Now I admit that I could never make a good Buddhist if it were obligatory to shave my head and bow my spirit before the gong-beat of punctuated meditation, but when I reflect on the pity and compassion shown by the gentle Buddha toward the suffering of the world, then I feel at one with six hundred million Buddhists across the world who would follow his path.
I could never swallow Hindu images of divine beings with three faces and three sets of arms, and yoga only sets me to yawning with boredom, but when I think that for five thousand years, Hinduism has never tried to impose ecclesiastical uniformity on anyone, nor ever felt any divine mission to convert the world, then I am content to reach out to that breadth of tolerance. I could never touch my forehead to the ground five times a day at the muezzin’s call as do the Moslems, nor ascribe to Islam’s militancy, but when I reflect that Islam kept astronomy, mathematics, architecture, chemistry, poetry, and art alive when Christian Europe was sunk in a thousand years of darkness, brought civilization to the Arabian desert, and is totally colorblind, then I can still say, “Salaam, and thank you,” in all sincerity.

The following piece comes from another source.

{"r²SCAN+rVV10": {"highest_filled": -6.64, "lowest_empty": -3.6}, "HSE06-D3(BJ)": {"highest_filled": -7.31, "lowest_empty": -3.14}}, "dipole_e_Å": 1.06}, "the free molecule": {"bonded_neighbours_Å": {"O178": "H179 0.96, H180 0.96", "H179": "O178 0.96", "H180": "O178 0.96"}, "bader_charges_e": {"O178": -1.13, "H179": 0.57, "H180": 0.57}, "homo_lumo_gap_eV": {"r²SCAN+rVV10": 7.22, "HSE06-D3(BJ)": 7.97}}, "the bound molecule": {"bonded_neighbours_Å": {"O24": "Ti13 1.84, Ti67 1.84", "Ti82": "O93 1.78, O86 1.83, O42 1.86, O92 1.99, O83 2.09", "O178": "H179 0.96, H180 0.97", "H179": "O178 0.96", "H180": "O178 0.97"}, "bader_charges_e": {"O24": -1.16, "Ti82": 2.3, "O178": -1.18, "H179": 0.57, "H180": 0.59, "sum over the atoms from the gas": -0.01}, "gap_eV": {"r²SCAN+rVV10": 2.9, "HSE06-D3(BJ)": 4.03}, "dipole_e_Å": 0.97}}, "vibrations": {"method": "r²SCAN+rVV10, harmonic, with imaginary wavenumbers written as negative", "moving_atoms": "H2O2", "zero_point_energy_less_the_reactants_eV": 0.08, "wavenumbers_per_cm": [3810, 3685, 1639, 662, 513, 470, 346, 308, 245, 150, 95, 76]}, "positions_Å": "Ti13 7.28 8.28 14.05; O24 6.76 7.93 15.77; O42 8.51 2.75 13.86; Ti67 5.03 7.56 16.29; Ti82 7.62 3.98 14.92; O83 6.27 3.90 13.33; O86 8.25 3.23 16.47; O92 5.82 4.17 15.76; O93 8.45 5.56 14.93; O178 8.34 6.36 17.81; H179 8.51 5.49 17.44; H180 7.90 6.84 17.08"}, "reactions": [{"sort": "the group's replacement by the co-reactant", "equation": "C₃H₉OSi* + H₂O → C₃H₁₀OSi + OH*", "reacting_bonds": {"where_the_path's_search_began": "at a Ti atom bonded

There are four ways of reacting to the diversity of religions in the world. The first and worst may be called DISPLACEMENT. In it, you attempt to displace all other points of view and replace them with your own. You organize and pay missionaries to do this. Next best is TOLERATION, or a neutral attitude of studied indifference. Not an offensive approach, certainly, but passive, undynamic, and uninspired. Third, ECLECTICISM, selecting out of the mélange certain aspects, and putting them in what is, principally, your own framework. An example of this would be Ba’hai which has 9 recognized world saviors. It has kept the notion of “savior,” yet fitted 9 of them into its own frame of reference. Fourth is SYNCRETISM; A full synthesis, or full acceptance of the totality of human aspiration.
To stand upon the shoulders of the past and not be buried by it is the challenge of our age of One World. This is just the way we should deal with the great heritage of human ideals and aspirations we have received from the past, and that have come down to us from the prophets and teachers of every age and tradition.
THE TRUTH ABOUT UNIVERSALISM IS THAT IT IS UNIVERSAL.